List each line of the data that holds the string "PBEsol", please.

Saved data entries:
+---+

Relaxed structures: P4/nmm ZrSiS(001) on P4/mmm MnPt(001)

5 cells of ZrSiS(001) on 4 of MnPt(001), with [2-10] along [110]; the film is strained by +0.9% and +0.9% in the plane and −0.4% along its normal. The learned potential PET-MAD placed the film on the substrate, for up to three pairs of terminations. DFT then relaxed up to 6 Å on each side of the interface, with the rest of the substrate held and the rest of the film rigid, and the same atoms of each slab alone.

The interface (32 Mn, 32 Pt, 20 S, 20 Si and 20 Zr atoms), relaxed in r2SCAN+rVV10:
124
Lattice="7.9918 0 0 0 7.9918 0 0 0 43.2" pbc="T T F"
Pt 1.998 0 7.14
Pt 5.994 0 7.14
Pt 0 1.998 7.14
Pt 3.996 1.998 7.14
Pt 1.998 3.996 7.14
Pt 5.994 3.996 7.14
Pt 0 5.994 7.14
Pt 3.996 5.994 7.14
Mn 0 0 8.965
Mn 3.996 0 8.965
Mn 1.998 1.998 8.965
Mn 5.994 1.998 8.965
Mn 0 3.996 8.965
Mn 3.996 3.996 8.965
Mn 1.998 5.994 8.965
Mn 5.994 5.994 8.965
Pt 1.998 0 10.789
Pt 5.994 0 10.789
Pt 0 1.998 10.789
Pt 3.996 1.998 10.789
Pt 1.998 3.996 10.789
Pt 5.994 3.996 10.789
Pt 0 5.994 10.789
Pt 3.996 5.994 10.789
Mn 0 0 12.614
Mn 3.996 0 12.614
Mn 1.998 1.998 12.614
Mn 5.994 1.998 12.614
Mn 0 3.996 12.614
Mn 3.996 3.996 12.614
Mn 1.998 5.994 12.614
Mn 5.994 5.994 12.614
Pt 1.998 0 14.438
Pt 5.994 0 14.438
Pt 0 1.998 14.438
Pt 3.996 1.998 14.438
Pt 1.998 3.996 14.438
Pt 5.994 3.996 14.438
Pt 0 5.994 14.438
Pt 3.996 5.994 14.438
Mn 0.004 0.003 16.256
Mn 3.99 0.007 16.262
Mn 2.005 2.004 16.262
Mn 5.987 1.992 16.262
Mn 4.002 3.989 16.262
Mn 7.987 3.993 16.256
Mn 2.001 5.989 16.256
Mn 5.991 5.998 16.256
Pt 0 1.998 18.108
Pt 3.996 1.998 18.14
Pt 1.993 3.998 18.119
Pt 5.995 4.001 18.118
Pt 0 5.994 18.096
Pt 3.996 5.994 18.109
Pt 1.996 7.986 18.119
Pt 6 7.99 18.119
Mn 1.986 1.924 19.9
Mn 6.006 2.072 19.899
Mn 0.056 4.006 19.906
Mn 3.922 4.007 19.9
Mn 6.005 5.937 19.908
Mn 1.987 6.05 19.908
Mn 4.07 7.981 19.899
Mn 7.936 7.981 19.908
S 0.006 6 21.921
S 6.425 1.214 22.058
S 1.576 2.793 22.057
S 4.79 4.428 22.056
S 3.211 7.571 22.058
Zr 0.81 0.415 23.024
Zr 4.001 2.003 23.027
Zr 7.191 3.591 23.024
Zr 2.413 5.194 23.024
Zr 5.589 6.804 23.024
Si 4.799 0.408 25.167
Si 2.405 1.205 25.167
Si 0.005 2.003 25.166
Si 5.596 2.802 25.167
Si 3.203 3.599 25.167
Si 0.802 4.403 25.156
Si 6.4 5.202 25.156
Si 4.001 5.999 25.166
Si 1.601 6.796 25.156
Si 7.199 7.596 25.156
Zr 6.398 1.204 27.344
Zr 1.603 2.803 27.344
Zr 4.8 4.401 27.344
Zr 0.005 5.999 27.344
Zr 3.201 7.598 27.344
S 0.803 0.404 28.218
S 4 2.003 28.218
S 7.197 3.601 28.218
S 2.402 5.2 28.218
S 5.599 6.798 28.218
S 6.398 1.204 30.189
S 1.603 2.803 30.189
S 4.799 4.401 30.189
S 0.004 6 30.189
S 3.201 7.598 30.189
Zr 0.804 0.404 31.064
Zr 4 2.002 31.064
Zr 7.197 3.601 31.064
Zr 2.402 5.199 31.064
Zr 5.599 6.797 31.064
Si 4.8 0.405 33.218
Si 2.4 1.205 33.217
Si 0.005 2.004 33.218
Si 5.597 2.804 33.217
Si 3.201 3.602 33.218
Si 0.802 4.402 33.217
Si 6.398 5.2 33.218
Si 3.999 6 33.217
Si 1.603 6.799 33.218
Si 7.195 7.599 33.217
Zr 6.399 1.208 35.372
Zr 1.604 2.806 35.372
Zr 4.801 4.405 35.372
Zr 0.006 6.003 35.372
Zr 3.203 7.601 35.372
S 0.803 0.408 36.311
S 4 2.006 36.311
S 7.197 3.605 36.311
S 2.402 5.203 36.311
S 5.598 6.801 36.311

The strained slab of P4/nmm ZrSiS(001) alone (20 S, 20 Si and 20 Zr atoms), relaxed in r2SCAN+rVV10:
60
Lattice="7.9918 0 0 0 7.9918 0 0 0 28" pbc="T T F"
S 6.398 1.202 6.844
S 1.603 2.8 6.844
S 4.799 4.399 6.844
S 0.004 5.997 6.844
S 3.201 7.596 6.844
Zr 0.803 0.403 7.815
Zr 4 2.001 7.815
Zr 7.197 3.6 7.815
Zr 2.402 5.198 7.815
Zr 5.599 6.796 7.815
Si 4.799 0.403 9.969
Si 2.402 1.202 9.969
Si 0.004 2.001 9.969
Si 5.599 2.8 9.969
Si 3.201 3.6 9.969
Si 0.804 4.399 9.969
Si 6.398 5.198 9.969
Si 4 5.997 9.969
Si 1.603 6.796 9.969
Si 7.197 7.595 9.969
Zr 6.398 1.201 12.146
Zr 1.603 2.8 12.146
Zr 4.8 4.398 12.146
Zr 0.005 5.997 12.146
Zr 3.201 7.595 12.146
S 0.803 0.402 13.02
S 4 2 13.02
S 7.197 3.598 13.02
S 2.402 5.197 13.02
S 5.598 6.795 13.02
S 6.398 1.202 14.992
S 1.602 2.8 14.992
S 4.799 4.398 14.992
S 0.004 5.997 14.992
S 3.201 7.595 14.992
Zr 0.804 0.401 15.866
Zr 4 1.999 15.866
Zr 7.197 3.598 15.866
Zr 2.402 5.196 15.866
Zr 5.599 6.795 15.866
Si 4.8 0.402 18.02
Si 2.4 1.202 18.019
Si 0.005 2.001 18.02
Si 5.597 2.801 18.019
Si 3.201 3.599 18.02
Si 0.802 4.399 18.019
Si 6.398 5.197 18.02
Si 3.998 5.997 18.019
Si 1.603 6.796 18.02
Si 7.195 7.596 18.019
Zr 6.399 1.205 20.174
Zr 1.604 2.804 20.174
Zr 4.801 4.402 20.174
Zr 0.006 6 20.174
Zr 3.203 7.599 20.174
S 0.803 0.405 21.113
S 4 2.003 21.113
S 7.197 3.602 21.113
S 2.402 5.2 21.113
S 5.598 6.799 21.113

The interface (32 Mn, 32 Pt, 20 S, 20 Si and 20 Zr atoms), relaxed in r2SCAN+rVV10:
124
Lattice="7.9918 0 0 0 7.9918 0 0 0 43.2" pbc="T T F"
Mn 0 0 7.047
Mn 3.996 0 7.047
Mn 1.998 1.998 7.047
Mn 5.994 1.998 7.047
Mn 0 3.996 7.047
Mn 3.996 3.996 7.047
Mn 1.998 5.994 7.047
Mn 5.994 5.994 7.047
Pt 1.998 0 8.872
Pt 5.994 0 8.872
Pt 0 1.998 8.872
Pt 3.996 1.998 8.872
Pt 1.998 3.996 8.872
Pt 5.994 3.996 8.872
Pt 0 5.994 8.872
Pt 3.996 5.994 8.872
Mn 0 0 10.696
Mn 3.996 0 10.696
Mn 1.998 1.998 10.696
Mn 5.994 1.998 10.696
Mn 0 3.996 10.696
Mn 3.996 3.996 10.696
Mn 1.998 5.994 10.696
Mn 5.994 5.994 10.696
Pt 1.998 0 12.52
Pt 5.994 0 12.52
Pt 0 1.998 12.52
Pt 3.996 1.998 12.52
Pt 1.998 3.996 12.52
Pt 5.994 3.996 12.52
Pt 0 5.994 12.52
Pt 3.996 5.994 12.52
Mn 0 0 14.345
Mn 3.996 0 14.345
Mn 1.998 1.998 14.345
Mn 5.994 1.998 14.345
Mn 0 3.996 14.345
Mn 3.996 3.996 14.345
Mn 1.998 5.994 14.345
Mn 5.994 5.994 14.345
Pt 5.993 -0.001 16.141
Pt 1.996 3.997 16.141
Pt 4 1.999 16.157
Pt 7.988 2.002 16.157
Pt 5.994 3.995 16.179
Pt 3.995 5.988 16.158
Pt 7.986 5.992 16.159
Pt 1.996 7.99 16.165
Mn 7.971 0.012 18.017
Mn 2.003 2.011 18.007
Mn 6.001 1.958 18.03
Mn 0.035 4.004 18.029
Mn 3.959 3.986 18.025
Mn 1.982 5.978 18.02
Mn 5.983 6.027 18.026
Mn 4.004 7.982 18.01
Pt 1.994 0 19.682
Pt 5.981 3.99 19.688
Pt 3.97 2.008 19.765
Pt 7.976 1.987 19.776
Pt 1.996 3.989 19.833
Pt 0.01 5.973 19.783
Pt 4.008 6.019 19.771
Pt 5.991 7.988 19.831
S 3.45 4.777 21.826
S 6.714 6.337 21.839
S 5.029 1.538 21.867
S 0.252 3.091 21.884
S 1.867 7.932 21.978
Zr 5.857 3.936 22.721
Zr 1.06 5.524 22.748
Zr 4.268 7.125 22.748
Zr 7.448 0.744 22.754
Zr 2.668 2.345 22.753
Si 3.464 0.738 24.924
Si 1.063 1.541 24.928
Si 6.655 2.335 24.909
Si 4.258 3.136 24.907
Si 1.863 3.933 24.919
Si 7.457 4.734 24.906
Si 5.059 5.534 24.903
Si 2.662 6.327 24.921
Si 0.258 7.131 24.924
Si 5.857 7.928 24.919
Zr 5.059 1.536 27.099
Zr 0.264 3.135 27.099
Zr 3.46 4.733 27.099
Zr 6.657 6.332 27.099
Zr 1.862 7.93 27.099
S 7.456 0.737 27.973
S 2.661 2.335 27.973
S 5.857 3.933 27.973
S 1.062 5.532 27.973
S 4.259 7.13 27.973
S 5.058 1.536 29.944
S 0.263 3.135 29.944
S 3.46 4.733 29.944
S 6.656 6.332 29.944
S 1.861 7.93 29.944
Zr 7.456 0.736 30.819
Zr 2.661 2.334 30.819
Zr 5.858 3.933 30.819
Zr 1.062 5.531 30.819
Zr 4.259 7.13 30.819
Si 3.46 0.737 32.973
Si 1.06 1.537 32.972
Si 6.657 2.336 32.973
Si 4.257 3.136 32.972
Si 1.862 3.934 32.973
Si 7.454 4.734 32.972
Si 5.059 5.532 32.973
Si 2.659 6.332 32.972
Si 0.263 7.131 32.973
Si 5.856 7.931 32.972
Zr 5.06 1.54 35.127
Zr 0.265 3.139 35.127
Zr 3.461 4.737 35.127
Zr 6.658 6.335 35.127
Zr 1.863 7.934 35.127
S 7.455 0.74 36.066
S 2.66 2.338 36.066
S 5.857 3.937 36.066
S 1.062 5.535 36.066
S 4.259 7.134 36.066
Relaxed structures: Nb2C

In Nb2C, one Nb atom in 18 was replaced by Ga, Ge or As. All runs used one cell of 27 atoms, in which the atoms and the lattice relaxed.

Nb2C (P-3m1), relaxed in MS0 (VASP):
{"group": "P-3m1", "cell": {"a": 3.123, "c": 4.967}, "sites": [["C", "1a", 0, 0, 0], ["Nb", "2d", "1/3", "2/3", 0.2503]]}

Ga substituting for Nb in Nb2C (P-3m1), 1 in 18, relaxed in r2SCAN (our DFT code):
{"group": "R3m", "cell": {"a": 9.386, "c": 14.927}, "sites": [["C", "9b", 0.1041, 0.5521, 0.5518], ["C", "9b", 0.1102, 0.5551, 0.2218], ["C", "9b", 0.1111, 0.2222, 0.2228], ["Ga", "3a", 0, 0, 0.9893], ["Nb", "3a", 0, 0, 0.307], ["Nb", "3a", 0, 0, 0.6364], ["Nb", "9b", 0.219, 0.1095, 0.8061], ["Nb", "9b", 0.2196, 0.1098, 0.1384], ["Nb", "9b", 0.2219, 0.4437, 0.1388], ["Nb", "18c", 0.0003, 0.3293, 0.9713]]}

Ga substituting for Nb in Nb2C (P-3m1), 1 in 18, relaxed in PBEsol (our DFT code):
{"group": "R3m", "cell": {"a": 9.318, "c": 14.812}, "sites": [["C", "9b", 0.1048, 0.5524, 0.5523], ["C", "9b", 0.1102, 0.5551, 0.2217], ["C", "9b", 0.111, 0.5555, 0.8896], ["Ga", "3a", 0, 0, 0.9876], ["Nb", "3a", 0, 0, 0.3069], ["Nb", "3a", 0, 0, 0.6362], ["Nb", "9b", 0.2191, 0.1095, 0.8061], ["Nb", "9b", 0.2195, 0.1097, 0.1385], ["Nb", "9b", 0.2219, 0.4439, 0.1389], ["Nb", "18c", 0.0002, 0.3297, 0.9714]]}

Ga substituting for Nb in Nb2C (P-3m1), 1 in 18, relaxed in MS0 (VASP):
{"group": "R3m", "cell": {"a": 9.363, "c": 14.893}, "sites": [["C", "9b", 0.1045, 0.5522, 0.5518], ["C", "9b", 0.1103, 0.5552, 0.2214], ["C", "9b", 0.1111, 0.5555, 0.8894], ["Ga", "3a", 0, 0, 0.9935], ["Nb", "3a", 0, 0, 0.3068], ["Nb", "3a", 0, 0, 0.6357], ["Nb", "9b", 0.2187, 0.1093, 0.8063], ["Nb", "9b", 0.2195, 0.1098, 0.1386], ["Nb", "9b", 0.2218, 0.4436, 0.1388], ["Nb", "18c", 0.0002, 0.3289, 0.9708]]}

Ga substituting for Nb in Nb2C (P-3m1), 1 in 18, relaxed in HSE06 (our DFT code):
{"group": "R3m", "cell": {"a": 9.335, "c": 14.865}, "sites": [["C", "9b", 0.1038, 0.5519, 0.5519], ["C", "9b", 0.1105, 0.5552, 0.2217], ["C", "9b", 0.111, 0.222, 0.2228], ["Ga", "3a", 0, 0, 0.9888], ["Nb", "3a", 0, 0, 0.3069], ["Nb", "3a", 0, 0, 0.6359], ["Nb", "9b", 0.2193, 0.1096, 0.8065], ["Nb", "9b", 0.2196, 0.1098, 0.1387], ["Nb", "9b", 0.2217, 0.4435, 0.1391], ["Nb", "18c", 0.0043, 0.3376, 0.6377]]}

Ge substituting for Nb in Nb2C (P-3m1), 1 in 18, relaxed in r2SCAN (our DFT code):
{"group": "R3m", "cell": {"a": 9.367, "c": 15.009}, "sites": [["C", "9b", 0.1061, 0.553, 0.5517], ["C", "9b", 0.1099, 0.555, 0.2209], ["C", "9b", 0.1108, 0.2216, 0.2227], ["Ge", "3a", 0, 0, 0.0035], ["Nb", "3a", 0, 0, 0.3072], ["Nb", "3a", 0, 0, 0.6355], ["Nb", "9b", 0.2184, 0.1092, 0.8046], ["Nb", "9b", 0.2213, 0.1107, 0.1391], ["Nb", "9b", 0.222, 0.4439, 0.1384], ["Nb", "18c", 0.0004, 0.3285, 0.9703]]}

Ge substituting for Nb in Nb2C (P-3m1), 1 in 18, relaxed in PBEsol (our DFT code):
{"group": "R3m", "cell": {"a": 9.296, "c": 14.897}, "sites": [["C", "9b", 0.1073, 0.5536, 0.5525], ["C", "9b", 0.1099, 0.5549, 0.2207], ["C", "9b", 0.1108, 0.2216, 0.2227], ["Ge", "3a", 0, 0, 0.0014], ["Nb", "3a", 0, 0, 0.3069], ["Nb", "3a", 0, 0, 0.6354], ["Nb", "9b", 0.2183, 0.1091, 0.8045], ["Nb", "9b", 0.2216, 0.1108, 0.1393], ["Nb", "9b", 0.2219, 0.4439, 0.1384], ["Nb", "18c", 0.0002, 0.3288, 0.9704]]}

Ge substituting for Nb in Nb2C (P-3m1), 1 in 18, relaxed in MS0 (VASP):
{"group": "R3m", "cell": {"a": 9.341, "c": 14.961}, "sites": [["C", "9b", 0.1067, 0.5533, 0.552], ["C", "9b", 0.1101, 0.5551, 0.2208], ["C", "9b", 0.1108, 0.2217, 0.2227], ["Ge", "3a", 0, 0, 0.0036], ["Nb", "3a", 0, 0, 0.307], ["Nb", "3a", 0, 0, 0.6353], ["Nb", "9b", 0.2183, 0.1092, 0.805], ["Nb", "9b", 0.2211, 0.1105, 0.1392], ["Nb", "9b", 0.2219, 0.4438, 0.1385], ["Nb", "18c", 0.0004, 0.3285, 0.97]]}

Ge substituting for Nb in Nb2C (P-3m1), 1 in 18, relaxed in HSE06 (our DFT code):
{"group": "R3m", "cell": {"a": 9.316, "c": 14.923}, "sites": [["C", "9b", 0.1059, 0.5529, 0.5522], ["C", "9b", 0.1103, 0.5551, 0.221], ["C", "9b", 0.1107, 0.2213, 0.2225], ["Ge", "3a", 0, 0, 0.0014], ["Nb", "3a", 0, 0, 0.3068], ["Nb", "3a", 0, 0, 0.6355], ["Nb", "9b", 0.2186, 0.1093, 0.8054], ["Nb", "9b", 0.2211, 0.1106, 0.139], ["Nb", "9b", 0.2219, 0.4438, 0.1386], ["Nb", "18c", 0.0003, 0.3288, 0.9701]]}

As substituting for Nb in Nb2C (P-3m1), 1 in 18, relaxed in r2SCAN (our DFT code):
{"group": "R3m", "cell": {"a": 9.343, "c": 15.184}, "sites": [["As", "3a", 0, 0, 0.0162], ["C", "9b", 0.1087, 0.5544, 0.5486], ["C", "9b", 0.1093, 0.5546, 0.22], ["C", "9b", 0.1111, 0.2222, 0.2243], ["Nb", "3a", 0, 0, 0.3088], ["Nb", "3a", 0, 0, 0.634], ["Nb", "9b", 0.2189, 0.1094, 0.8023], ["Nb", "9b", 0.2207, 0.1104, 0.1419], ["Nb", "9b", 0.2218, 0.4437, 0.1388], ["Nb", "18c", 0.0008, 0.3264, 0.9688]]}

As substituting for Nb in Nb2C (P-3m1), 1 in 18, relaxed in PBEsol (our DFT code):
{"group": "R3m", "cell": {"a": 9.271, "c": 15.058}, "sites": [["As", "3a", 0, 0, 0.0142], ["C", "9b", 0.1093, 0.5547, 0.2198], ["C", "9b", 0.1105, 0.5552, 0.55], ["C", "9b", 0.1111, 0.2222, 0.2241], ["Nb", "3a", 0, 0, 0.3084], ["Nb", "3a", 0, 0, 0.6338], ["Nb", "9b", 0.2189, 0.1094, 0.8023], ["Nb", "9b", 0.2211, 0.1106, 0.1418], ["Nb", "9b", 0.2217, 0.4434, 0.1386], ["Nb", "18c", 0.0004, 0.3266, 0.969]]}

As substituting for Nb in Nb2C (P-3m1), 1 in 18, relaxed in MS0 (VASP):
{"group": "R3m", "cell": {"a": 9.312, "c": 15.125}, "sites": [["As", "3a", 0, 0, 0.015], ["C", "9b", 0.1096, 0.5548, 0.2198], ["C", "9b", 0.1102, 0.5551, 0.5497], ["C", "9b", 0.1111, 0.2221, 0.2242], ["Nb", "3a", 0, 0, 0.3085], ["Nb", "3a", 0, 0, 0.6338], ["Nb", "9b", 0.2187, 0.1094, 0.8027], ["Nb", "9b", 0.2207, 0.1104, 0.1417], ["Nb", "9b", 0.2217, 0.4434, 0.1387], ["Nb", "18c", 0.0007, 0.3266, 0.9687]]}

As substituting for Nb in Nb2C (P-3m1), 1 in 18, relaxed in HSE06 (our DFT code):
{"group": "R3m", "cell": {"a": 9.283, "c": 15.115}, "sites": [["As", "3a", 0, 0, 0.0156], ["C", "9b", 0.1095, 0.5548, 0.2199], ["C", "9b", 0.1095, 0.5548, 0.5491], ["C", "9b", 0.111, 0.222, 0.2242], ["Nb", "3a", 0, 0, 0.3084], ["Nb", "3a", 0, 0, 0.6337], ["Nb", "9b", 0.219, 0.1095, 0.8026], ["Nb", "9b", 0.2208, 0.1104, 0.1421], ["Nb", "9b", 0.2217, 0.4435, 0.1391], ["Nb", "18c", 0.0006, 0.3262, 0.9686]]}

+---+

Output below:
Ga substituting for Nb in Nb2C (P-3m1), 1 in 18, relaxed in PBEsol (our DFT code):
Ge substituting for Nb in Nb2C (P-3m1), 1 in 18, relaxed in PBEsol (our DFT code):
As substituting for Nb in Nb2C (P-3m1), 1 in 18, relaxed in PBEsol (our DFT code):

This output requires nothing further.